Leonardo da Vinci: A Life in Drawing, a nationwide event, will give the widest-ever UK audience the opportunity to see the work of this extraordinary artist. 12 drawings selected to reflect the full range of Leonardo's interests – painting, sculpture, architecture, music, anatomy, engineering, cartography, geology and botany – will be shown at each venue in Belfast, Birmingham, Bristol, Cardiff, Glasgow, Leeds, Liverpool, Manchester, Sheffield, Southampton and Sunderland, with a further venue to be announced. 

Leonardo used ink made from oak galls and iron salts, which is transparent in infrared light, allowing his black chalk underdrawing to be seen for the first time. Examination of A Deluge, c.1517–18 (to be shown at the National Museum Cardiff) revealed that beneath the pattern-like arrangement of rain and waves in brown ink, Leonardo drew a swirling knot of energy in black chalk at the heart of the composition. Similarly, in Studies of water, c.1517–18 (to be shown at the Millennium Gallery, Sheffield) he built up the image in stages, first creating an underlying structure of water currents in chalk and then adding little rosettes of bubbles on the surface in ink, almost as decoration.
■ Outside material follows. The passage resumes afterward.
Computed values

In4Al2AsSb5 [P3m1, No. 156] (+2% biaxial strain in the (0001) plane) was studied in PBEsol (remark: without LO-TO splitting), where its highest zone-center phonon frequency equals 306 cm-1.
Within WC, heazlewoodite (nickel subsulfide) is found to have a calculated band gap of 0.0 eV. In experiments on Ni3S2 (R32), the band gap is 0 eV (a metal, no gap).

All the drawings by Leonardo in the Royal Collection were bound into a single album by the sculptor Pompeo Leoni in Milan around 1590 and entered the Collection during the reign of Charles II. What appear to be two completely blank sheets of paper from this album will be on public display for the first time at The Queen's Gallery, Buckingham Palace. Examination in ultraviolet light has revealed these sheets to be Studies of hands for the Adoration of the Magi, c.1481 and among Leonardo's most beautiful drawings. Watch a clip from the recent Royal Collection Season on the BBC showing the sketches appearing under ultraviolet light.

Leonardo executed the studies of hands in metalpoint, which involves drawing with a metal stylus on prepared paper.  One of the sheets was examined at the UK's national synchrotron, the Diamond Light Source at Harwell, Oxfordshire, using high-energy X-ray fluorescence to map the distribution of chemical elements on the paper.  It was discovered that the drawings had become invisible to the naked eye because of the high copper content in the stylus that Leonardo used – the metallic copper had reacted over time to a become a transparent copper salt.  By contrast, A design for the Sforza monument, c.1485–8 (to be shown at Leeds Art Gallery), which is drawn with a silver stylus, is still fully visible.